The Senior Vice President of Information Technology (IT) for Kempinski Hotels directs IT initiatives for the company. He oversees the work of four regional IT directors representing teams in Eastern Europe, Western Europe, Middle East, Africa, and China.
- No centralized, company-wide view of project status
- Difficulty handling project dependencies
- Multiple copies of project files, causing version-control problems
"The regional IT director is an embedded position. That is, each is a hotel IT manager is responsible for a particular property," he said, "but they spend between 30 and 50 percent of their time on regional IT activities." At the corporate office in Geneva, Switzerland, the senior vice president said, "I have an infrastructure team, I have a hotel technology team, I have a collaboration and web services team, and I also have a hotel information systems team."
His regional IT teams are involved in many different types of projects, but most involve either taking over an existing hotel or assisting with the build of a brand new hotel. He explained, "We have to be involved in a new build at a relatively early stage, because the cabling goes in, the ceilings are down and the walls are not finished, whereas in a takeover, we take what's there. The hotel's running. We just have to make it work and we have to retrofit our systems in as much as possible. So they're two very different beasts in terms of project management and what's required." A typical project load for the Regional IT Director, who directs IT for the China region, is one very large project, which is typically the opening of a new hotel.

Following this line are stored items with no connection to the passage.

Calculated properties

At the GGA-PBEsol level, ordered Mg0.4Cd0.2Zn0.4Se (Imm2, orthorhombic) shows a lowest optical phonon at the zone centre (negative if imaginary) of 38.52 cm⁻¹, a mean electronic relative permittivity of 6.245 and a long-wavelength refractive index (mean over directions) of 2.499.

At the PBE+U level, PbFe2SnO6 (R3, rhombohedral) (uniaxial [0001] strain of -0.8%) shows a largest spin moment on one atom of 4.116 μB.

According to GGA-PBEsol, CoCuSn2 (P-3m1) (-0.8% biaxial strain in the (11-20) plane) has a lattice constant a of 3.959 Å, a lattice constant c of 5.003 Å, a density of 8.726 g/cm³, a mean distance to the nearest neighbour of 2.532 Å, a shortest distance from Cu to its first shell of neighbours of 2.501 Å and a longest distance from Cu to its first shell of neighbours of 2.667 Å.

At the HSEsol level, a 2D slab of ordered Sn0.5Ge0.5Bi2Te4 (remark: doubtful: the k-points may have missed a band edge, or a crossing of bands) shows an ionization potential of 5.37 eV.

According to PBE+D3(BJ), 1T-HfS2 (uniaxial [1-100] strain of +1%) (remark: without LO-TO splitting) has a top optical phonon of 329 cm⁻¹. When unstrained HfS2 (1T, P-3m1) is measured, the highest zone-centre phonon is 340.2 cm⁻¹ (300 K, Raman scattering).

At the HSE06@PBE level, RbAu3Se2 (P-3m1) (+1.5% uniaxial strain along [0001]) shows a computed band gap of 2.27 eV.

According to GGA-PBE, a 2D slab of HfSnSe2Te2 (uniaxially strained in-plane by +1%, normal to a shortest lattice vector) has a transverse strain in the plane of -0.301 %.

According to LDA, PdPtNi2O4 (C2/m, monoclinic) has a density of states within about 0.2 eV of the Fermi level of 0.674 states/eV per atom.

At the GGA-PBE level, K2HgO2 (I4/mmm) (-2% biaxial strain in the (110) plane) shows an energy relative to the unstrained cell of 5.140 meV/atom and a mean in-plane stress, positive in tension of -2.026 GPa.

At the LDA level, β-Ge3N4 (P63/m) (started as P63/m) shows an energy of formation of -0.33 eV per atom. In the lab, Ge3N4 (phase not stated) shows a formation enthalpy of -15.7 kcal/mol (298 K).

According to PET-MAD-S 1.6 (machine-learned potential), ordered Zr0.25Ti0.75O2 (P-4m2, tetragonal) has a volume of 12.1 Å³ per atom.

According to GGA-PBE, LuScTaNbO8 (P2) (+4.5% biaxial strain in the (010) plane) has a volume of 12.9 Å³ per atom.

At the PBE+D3(BJ) level, a sheet of Sb2Se2Te shows a hole mass (harmonic mean over directions) of 0.458 m_e.

At the GGA-PBEsol level, NiCu5Al2 (R-3m, rhombohedral) ((11-20) biaxial strain, ε = -3%) shows a density of states within about 0.2 eV of the Fermi level of 0.303 states/eV per atom and a mean in-plane stress, positive in tension of -11.12 GPa.

At the r²SCAN+rVV10 level, MgSnO2 (P4mm, tetragonal) shows a mean electron mass of 0.52 electron masses.

According to GGA-PBEsol, EuSi2 (P4132, cubic) has a volume of 21.1 Å³ per atom. When EuSi2 (P6/mmm) is measured, the volume is 21.24 Å³/atom (diffraction).

At the GGA-PBEsol level, ordered AlP0.5Sb0.5 (P-4m2, tetragonal) shows a density of 3.494 g/cm³, a mean distance to the nearest neighbour of 2.473 Å, a lattice constant a of 4.106 Å, a lattice constant c of 5.828 Å and a mean distance from the P site to its 4 nearest neighbours of 2.424 Å.

According to BLYP, Fe3NiN (Pm-3m) (-0.75% uniaxial strain along [110]) (remark: doubtful: it includes the strain energy of another functional's geometry) has an energy relative to the unstrained cell of 3.512 meV/atom.

At the GGA-PBE level, KRbCd2O3 (R-3m, rhombohedral) shows a volume of 29.9 Å³ per atom.

At the GGA-PBEsol level, ordered GeS0.5Te0.5 (Cm, monoclinic) (remark: doubtful) shows a hole mass (harmonic mean over directions) of 0.080 m_e.

At the LDA level, Ni3Fe (R-3m) shows a density of states within about 0.2 eV of the Fermi level of 1.339 states/eV per atom, a mean Fermi velocity of 2.457 10⁵ m/s, a spin polarisation near the Fermi level of -62.81 % and a largest spin moment on one atom of 2.363 μB. Experiment gives Ni3Fe (Cu3Au type (L1_2), Pm-3m) an ordered moment of 2.97 μB (for Fe, 298 K, neutron diffraction and magnetization).

At the SevenNet-0 (machine-learned potential) level, LiNbO2S (Cc, monoclinic) (remark: without LO-TO splitting) shows a top optical phonon of 863 cm⁻¹.

At the HSE level, YSc4InN6 (C2/m) shows a computed band gap of 1.84 eV.

According to GGA-PBEsol, fcc Nb has a density of 8.549 g/cm³, a mean distance to the nearest neighbour of 2.944 Å, a lattice constant a of 4.164 Å and a mean distance from the Nb site to its 12 nearest neighbours of 2.944 Å. Experimentally, Nb (Im-3m) has a density of 8.57 g/cm³ (at STP).

According to BKS (force field), SiO2 (P6222) has a volume of 13.8 Å³ per atom. Experimentally, it has a volume of 13.23 Å³/atom (diffraction).

According to GGA-PBEsol, Pb3Hf2SnO9 (P4/mmm) (at 3 GPa) has a volume of 13.5 Å³ per atom.

At the GGA-PBE level, B2 RuAl (Pm-3m, cubic) (uniaxial [001] strain of +1.2%) shows a density of 7.814 g/cm³, a mean distance to the nearest neighbour of 2.605 Å, a shortest distance from Ru to its first shell of neighbours of 2.605 Å, a longest distance from Ru to its first shell of neighbours of 2.605 Å and a mean transverse strain of -0.372 %. In experiments on unstrained RuAl (CsCl type (B2), Pm-3m), the density is 7.87 g/cm³ (theoretical density).

According to GGA-PBE, Hf2TiVO8 (P2/m, monoclinic) has a largest spin moment on one atom of 1.003 μB.

At the HSE06@PBE level, ordered Ge0.125Si0.875C (P3m1, trigonal) shows a computed band gap of 2.78 eV.

At the PBE+D3(BJ) level, LiHS (Pmc21, orthorhombic) (uniaxial [010] strain of -2%) shows an energy relative to the unstrained cell of 1.062 meV/atom and a uniaxial stress, positive in tension of -1.017 GPa.

According to GGA-PBEsol, Sc2AlN3 (I4/mmm, tetragonal) has a lowest optical phonon at the zone centre (negative if imaginary) of 133.6 cm⁻¹.

According to PBE+D3, Pb3ZnTe4 (R-3m, rhombohedral) (at 6 GPa) (remark: doubtful) has a density of states within about 0.2 eV of the Fermi level of 0.092 states/eV per atom.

Q: What does r2SCAN+U give for Pb4Fe3O8Cl (P4/mmm)?
A: The net moment is 0.00 μB/atom.

Task: estimate the r²SCAN result for CsIn3O5 (Pnma).
Answer: rms displacement at 298 K (Cs, a) 0.140 Å, rms displacement at 298 K (Cs, b) 0.096 Å, rms displacement at 298 K (Cs, c) 0.136 Å, rms displacement at 298 K (In, a) 0.089 Å, rms displacement at 298 K (In, b) 0.073 Å and rms displacement at 298 K (In, c) 0.083 Å

Task: estimate the r2SCAN+U and HSE06 result for GaWMoO$_6$ (Pc, monoclinic).
Answer: elastic constant (C11) 314 GPa, elastic constant (C12) 210 GPa, elastic constant (C13) 182 GPa, elastic constant (C22) 312 GPa, elastic constant (C23) 182 GPa and elastic constant (C33) 404 GPa

Task: estimate the r2SCAN+U result for Ag2FeScO4 (P-3m1) (at 300 K).
Answer: lattice thermal conductivity within one 100 nm grain (a) 11 W/(m K), lattice thermal conductivity within one 100 nm grain (b) 11 W/(m K) and lattice thermal conductivity within one 100 nm grain (c) 12 W/(m K)

Q: What does r²SCAN give for LiNbO3-type ZnSnO$_3$ (R3c, rhombohedral)?
A: The band edge's slope at 300 K (conduction edge at a fixed lattice) is -0.20 meV/K, the band edge's zero point shift (conduction edge at a fixed lattice) is -118 meV and the band edge's shift at 300 K (conduction edge at a fixed lattice) is -151 meV.

Task: estimate the HSE06 with spin–orbit coupling result for negative charge carriers (e⁻) in Zr$_3$GeO$_8$ (I$\bar{4}$2m, tetragonal).
Answer: Seebeck coefficient at 900 K (doping 1e+18 per cm³) -812 μV/K, Seebeck coefficient at 900 K (doping 1e+19 per cm³) -614 μV/K, Seebeck coefficient at 900 K (doping 1e+20 per cm³) -416 μV/K and Seebeck coefficient at 900 K (doping 1e+21 per cm³) -224 μV/K

Task: estimate the r²SCAN result for K4PbO4 (P-1).
Answer: mean phonon frequency (K) 131 cm-1, mean phonon frequency (Pb) 117 cm-1 and mean phonon frequency (O) 309 cm-1

Q: What does r2SCAN+rVV10 give for IrTe6Cl3 (R-3c) (at 300 K)?
A: The median speed (heat carriers along the worst direction) is 1.1 km/s and the median lifetime (heat carriers along the worst direction) is 22 ps.

Q: What does r²SCAN give for CoRu3 (P-6m2)?
A: The rms displacement at 298 K (Co, c) is 0.057 Å, the rms displacement at 298 K (Co, perpendicular to c) is 0.078 Å, the rms displacement at 298 K (Ru, c) is 0.054 Å and the rms displacement at 298 K (Ru, perpendicular to c) is 0.048 Å.

Task: estimate the HSE result for potassium manganate(VII) (Pnma).
Answer: electronic permittivity 2.74, refractive index 1.66, birefringence 0.031, reflectance below the gap 0.061 and electronic polarisability 8.24 Å³ per formula unit
In the lab, KMnO4 (Pnma) shows a refractive index of 1.59 (orthorhombic, H0_2, at 589 nm).

Task: estimate the PBEsol with spin–orbit coupling result for La$_5$PtSe$_4$ (I4/mmm, tetragonal).
Answer: electron phonon coupling lambda 0.32, three lowest branches share of lambda 32 %, superconducting temperature 0.00 K, superconducting temperature anisotropic 0.00 K, Sommerfeld coefficient with phonon enhancement 16 mJ/(K² mol of formula units) and states of both spins at Fermi level 0.53 per eV per atom

Task: estimate the r2SCAN+rVV10 result for Mg(NO$_3$)$_2$·2H$_2$O (P2$_1$/c, monoclinic).
Answer: rms displacement along one axis at 0 K (Mg) 0.056 Å, rms displacement along one axis at 0 K (N) 0.056 Å, rms displacement along one axis at 0 K (H) 0.156 Å and rms displacement along one axis at 0 K (O) 0.070 Å

Q: What does r2SCAN+rVV10 and r2SCAN give for ZnSn2Se4 (C2) (remark: signs depend on the cell's orientation)?
A: The piezoelectric stress coefficient (e34) is -0.06 C/m² and the piezoelectric stress coefficient (e36) is 0.22 C/m².

Q: What does r²SCAN give for Zr$_3$TiN$_4$ (R$\bar{3}$m, rhombohedral)?
A: The superconducting temperature at other mu star (0.10) is 16 K and the superconducting temperature at other mu star (0.16) is 10 K.

Task: estimate the r²SCAN result for AcHS (P63/mmc).
Answer: mean on site force constant (Ac) 145 N/m, mean on site force constant (H) 54 N/m and mean on site force constant (S) 84 N/m

Q: What does r2SCAN with spin–orbit coupling give for negative charge carriers (e⁻) in ThFe$_4$P$_{12}$ (Im$\bar{3}$, cubic) (remark: The undoped crystal's own electrons and holes change the coefficient by 10 μV/K or more up to 10¹⁸ per cm³ at 600 K and up to 10¹⁹ at 900 K, and the second set's often at heavier doping and lower temperature too. Those values, of which some even have their sign reversed, hang on the gap, and on giving electrons and holes the same relaxation time. r2SCAN usually makes a gap too narrow. HSE06 gives these bands a gap of 1.05 eV)?
A: The Seebeck coefficient at 900 K (doping 1e+18 per cm³) is 92 μV/K, the Seebeck coefficient at 900 K (doping 1e+19 per cm³) is -524 μV/K, the Seebeck coefficient at 900 K (doping 1e+20 per cm³) is -412 μV/K and the Seebeck coefficient at 900 K (doping 1e+21 per cm³) is -216 μV/K.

Currently, he's directing the IT aspects of preparing the 340 room Kempinski Hotel Huizhou to open on July 1, 2011 in Huizhou, China. "This project is huge and encompasses many subprojects, which are organized into subgroups such as front office, food and beverage, finance, sales and marketing, human resources, purchasing, and so on. We work simultaneously on parallel tasks." Prior to signing on with Project Insight, the Kempinski Hotels IT teams managed projects with a combination of tools and processes, including MS Project desktop. The senior vice president of IT said, "We also have a collaboration platform called Teaming, which is a Novell product. It's not in itself a project management tool, but it allows users to collaborate on files, such as using MS Project or Excel to work on the same document."
In addition, the regional IT director noted, "We created a critical path template in Excel as it was the only tool available at that time. The main issue was that Excel was not designed with the notion of dependencies. Therefore, it took us a great deal of time when we had to update tasks that were related to each other." Without a centralized project management system, the senior vice president relied on manual reporting from regional IT managers and his own corporate IT staff to check in on the status of projects. However, he said, "I wanted something that I could use to very easily look at the status of a project in any of the regions." With regard to the hotels his teams help set up, senior vice president of IT said, "We didn't want to be buying software licenses on behalf of our hotels; we're a management company. But we wanted to give the hotels an option that if they wanted to use a project management tool there was one that we had certified and said was our preferred solution."